Against a backdrop of rebuilt identities, pious myths and even outright bias, Esther Benbassa and Jean-Christophe Attias open a dialogue in the course of which they upset conformist discourses and received ideas.
What if the Jews are not the 'descendants' of the Hebrews? If their Book is less the Bible than the Talmud? If medieval judeophobia cannot be identified with modern anti-Semitism? If Orthodoxy is not a return to the sources but a new creation? If Zionism has succeeded precisely thanks to its failures? And if the time has come to stop denying the tensions that exist between Israel and the Diaspora? Between Ashkenazis and Sephardis? Between fundamentalists and liberals? And if, in particular, the transformation of the memory of the Holocaust into what amounts to a secular religion is now the main barrier to the universalism that, with exile and the celebration of life, has always been at the heart of Jewish experience? If these are valid topics for debate, then posing the question of the future of the Jews should certainly not be beyond discussion.

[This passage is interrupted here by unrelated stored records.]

DFT results

According to GGA-PBE, AlNbO4 (P21/c) has a lattice parameter a of 4.851 angstrom, a unit cell dimension b of 4.911 angstrom, a cell parameter along the c axis of 4.859 angstrom, a calculated density of 5.278 g/cm^3, an average nearest-neighbor distance ⟨d$_{NN}$⟩ of 1.936 angstrom and a cell angle beta (conventional cell) of 91.49 degrees.

According to GGA-PBE, Co3 Fe7 Ni1 Pd3 (P4mm) ((001) in-plane biaxial strain of +3.6%) has a lattice parameter a of 2.826 angstrom, a cell parameter along the c axis of 22.25 angstrom, a calculated density of 8.836 g/cm^3, an average nearest-neighbor distance ⟨d$_{NN}$⟩ of 2.535 angstrom, a minimum first-shell distance around Pd of 2.673 angstrom and a longest Pd–X distance (X = first-shell neighbor) of 2.826 angstrom.

According to GGA-PBEsol, Fe1 Mn1 Ni2 (Pmmm) ((001) in-plane biaxial strain of +1.6%) (remark: not the ground state) has a lattice parameter a of 2.481 angstrom, a unit cell dimension b of 3.607 angstrom, a cell parameter along the c axis of 4.870 angstrom, a calculated density of 8.696 g/cm^3, an average nearest-neighbor distance ⟨d$_{NN}$⟩ of 2.434 angstrom and a minimum first-shell distance around Fe of 2.435 angstrom.

According to GGA-PBE, B5 Co3 Cu6 Pt3 (P$\bar{6}$2m) has a lattice parameter a of 8.338 angstrom and a cell parameter along the c axis of 3.024 angstrom.

According to GGA-PBEsol, GaAlBi2 (P3m1) has a lattice parameter a of 4.472 angstrom, a cell parameter along the c axis of 7.362 angstrom, a calculated density of 6.702 g/cm^3, an average nearest-neighbor distance ⟨d$_{NN}$⟩ of 2.742 angstrom, a minimum first-shell distance around Ga of 2.742 angstrom and a longest Ga–X distance (X = first-shell neighbor) of 2.747 angstrom.

According to GGA-PBEsol, Ni1 Ru2 (C2/m) ((001) in-plane biaxial strain of -0.5%) has a lattice parameter a of 9.433 angstrom, a unit cell dimension b of 2.648 angstrom, a cell parameter along the c axis of 6.142 angstrom, a calculated density of 11.64 g/cm^3, an average nearest-neighbor distance ⟨d$_{NN}$⟩ of 2.536 angstrom and a minimum first-shell distance around Ru of 2.536 angstrom.

Experiment gives unstrained Li3N (P6/mmm) a density of 1.27 g/cm³. Experiment gives unstrained Li3N (α, P6/mmm) a = 3.648, c = 3.875 Å. At the GGA-PBEsol level, Li3N (P6/mmm) (+0.5% biaxial strain in the (0001) plane) shows a lattice parameter a of 3.627 angstrom, a cell parameter along the c axis of 3.847 angstrom, a calculated density of 1.319 g/cm^3, an average nearest-neighbor distance ⟨d$_{NN}$⟩ of 2.009 angstrom, a minimum first-shell distance around Li of 1.924 angstrom and a longest Li–X distance (X = first-shell neighbor) of 2.094 angstrom.

At the GGA-PBE level, Co1 Mn1 O1 S1 (Cm) (ε_[010] = +1%, uniaxial) shows a lattice parameter a of 5.955 angstrom, a unit cell dimension b of 3.326 angstrom, a cell parameter along the c axis of 5.594 angstrom, a calculated density of 4.885 g/cm^3, an average nearest-neighbor distance ⟨d$_{NN}$⟩ of 2.007 angstrom and a minimum first-shell distance around Mn of 1.999 angstrom.

At the GGA-PBEsol level, Bi2 Pt2 Sr1 Zr1 (R3m) ((0001) in-plane biaxial strain of +1.5%) shows a lattice parameter a of 4.741 angstrom, a cell parameter along the c axis of 23.57 angstrom, a calculated density of 10.72 g/cm^3, an average nearest-neighbor distance ⟨d$_{NN}$⟩ of 2.774 angstrom, a minimum first-shell distance around Sr of 3.062 angstrom and a longest Sr–X distance (X = first-shell neighbor) of 3.416 angstrom.

When Li3Sb (P63/mmc) is measured, a = 4.71 Å (Na3As type, high-temperature phase) and the density is 2.96 g/cm³ (α, Na3As type, high-temperature modification). According to GGA-PBE, hexagonal Li3Sb (P63/mmc) has a lattice parameter a of 4.681 angstrom, a cell parameter along the c axis of 8.327 angstrom, a calculated density of 2.996 g/cm^3 and an average nearest-neighbor distance ⟨d$_{NN}$⟩ of 2.703 angstrom.

According to GGA-PBE, Al4 Be5 Fe2 (C2/m) ((001) in-plane biaxial strain of -3.6%) has a lattice parameter a of 7.264 angstrom, a unit cell dimension b of 4.215 angstrom, a cell parameter along the c axis of 7.952 angstrom, a calculated density of 3.729 g/cm^3, an average nearest-neighbor distance ⟨d$_{NN}$⟩ of 2.252 angstrom and a minimum first-shell distance around Al of 2.425 angstrom.

At the GGA-PBEsol level, Na2 O6 Sn1 W1 (R$\bar{3}$) shows a lattice parameter a of 5.489 angstrom, a cell parameter along the c axis of 13.54 angstrom, a calculated density of 6.268 g/cm^3 and an average nearest-neighbor distance ⟨d$_{NN}$⟩ of 2.018 angstrom.

Experiment gives SiC (F-43m) a = 4.35 Å (fcc) and a density of 3.2 g/cm³ (cubic, 298 K). At the GGA-PBEsol level, zinc-blende carborundum shows a lattice parameter a of 4.367 angstrom, a calculated density of 3.199 g/cm^3 and an average nearest-neighbor distance ⟨d$_{NN}$⟩ of 1.891 angstrom.

According to GGA-PBEsol, Ag1 Ba1 Ge1 Li1 Se4 (I$\bar{4}$) (ε_[001] = +3%, uniaxial) has a lattice parameter a of 6.947 angstrom, a cell parameter along the c axis of 8.521 angstrom, a calculated density of 5.174 g/cm^3, an average nearest-neighbor distance ⟨d$_{NN}$⟩ of 2.547 angstrom, a minimum first-shell distance around Se of 2.366 angstrom and a longest Se–X distance (X = first-shell neighbor) of 2.659 angstrom.

At the GGA-PBEsol level, Al4 Ga1 In3 O12 (R3) shows a lattice parameter a of 5.087 angstrom, a cell parameter along the c axis of 26.71 angstrom, a calculated density of 5.942 g/cm^3 and an average nearest-neighbor distance ⟨d$_{NN}$⟩ of 1.924 angstrom.

According to PBE+U, Al1 Co1 Hg1 O4 (Imma) has a lattice parameter a of 5.985 angstrom, a unit cell dimension b of 6.116 angstrom and a cell parameter along the c axis of 8.505 angstrom.

According to GGA-PBE, Cd1 Fe2 O6 Sr3 (C2/m) ((100) in-plane biaxial strain of -1.6%) has a lattice parameter a of 9.141 angstrom, a unit cell dimension b of 5.698 angstrom, a cell parameter along the c axis of 6.652 angstrom, a calculated density of 5.659 g/cm^3, an average nearest-neighbor distance ⟨d$_{NN}$⟩ of 2.112 angstrom and a minimum first-shell distance around Sr of 2.628 angstrom.

At the PBE+U level, Cd3 O6 Rh1 V1 (P$\bar{1}$) shows a lattice parameter a of 5.655 angstrom, a unit cell dimension b of 7.223 angstrom and a cell parameter along the c axis of 8.190 angstrom.

At the GGA-PBE level, Co6 Ge3 Si3 Ti1 (P3m1) ((0001) in-plane biaxial strain of -2%) shows a lattice parameter a of 4.853 angstrom, a cell parameter along the c axis of 7.659 angstrom, a calculated density of 7.479 g/cm^3, an average nearest-neighbor distance ⟨d$_{NN}$⟩ of 2.397 angstrom, a minimum first-shell distance around Si of 2.354 angstrom and a longest Si–X distance (X = first-shell neighbor) of 2.544 angstrom.

According to GGA-PBEsol, Ge4Si (R-3m) has a lattice parameter a of 3.975 angstrom, a cell parameter along the c axis of 48.62 angstrom, a calculated density of 4.772 g/cm^3 and an average nearest-neighbor distance ⟨d$_{NN}$⟩ of 2.420 angstrom.

According to GGA-PBE, Li1 P1 Se2 (Cc) ((100) in-plane biaxial strain of +0.8%) has a lattice parameter a of 12.31 angstrom, a unit cell dimension b of 5.614 angstrom, a cell parameter along the c axis of 5.579 angstrom, a calculated density of 3.646 g/cm^3, an average nearest-neighbor distance ⟨d$_{NN}$⟩ of 2.403 angstrom and a minimum first-shell distance around P of 2.238 angstrom.

At the GGA-PBE level, Al1 Ga1 In1 N3 (P3m1) ((0001) in-plane biaxial strain of -1.5%) shows a lattice parameter a of 3.242 angstrom, a cell parameter along the c axis of 8.216 angstrom, a calculated density of 5.628 g/cm^3, an average nearest-neighbor distance ⟨d$_{NN}$⟩ of 1.958 angstrom, a minimum first-shell distance around Ga of 1.972 angstrom and a longest Ga–X distance (X = first-shell neighbor) of 1.986 angstrom.

According to PBE+U, Ba2 Co1 O5 Sc1 (Imma) has a lattice parameter a of 5.944 angstrom, a unit cell dimension b of 15.60 angstrom and a cell parameter along the c axis of 6.018 angstrom.

As measured, Ni3Ge (L1_2, Pm-3m) at ambient pressure has a = 3.56 Å. According to GGA-PBEsol, L12 Ni$_{3}$Ge (Pm$\bar{3}$m) (under an applied pressure of 6 GPa) has a lattice parameter a of 3.495 angstrom, a calculated density of 9.670 g/cm^3, an average nearest-neighbor distance ⟨d$_{NN}$⟩ of 2.472 angstrom, a minimum first-shell distance around Ni of 2.472 angstrom, a longest Ni–X distance (X = first-shell neighbor) of 2.472 angstrom and a dilatation ΔV/V of -2.563 %.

This provocative and illuminating dialogue, open to all of us, explores the very foundations of our culture with precisely that authentic knowledge and freedom of thought the new century is in search of.
Esther Benbassa and Jean-Christophe Attias are professors of Jewish Histrory and Culture at the Ecole Pratique des Hautes Etudes, Sorbonne, Paris. Much of the work of these two outstanding Jewish scholars, including their Dictionary of Jewish Civilization and their book on Israel: The Impossible Land, has been translated into many different languages.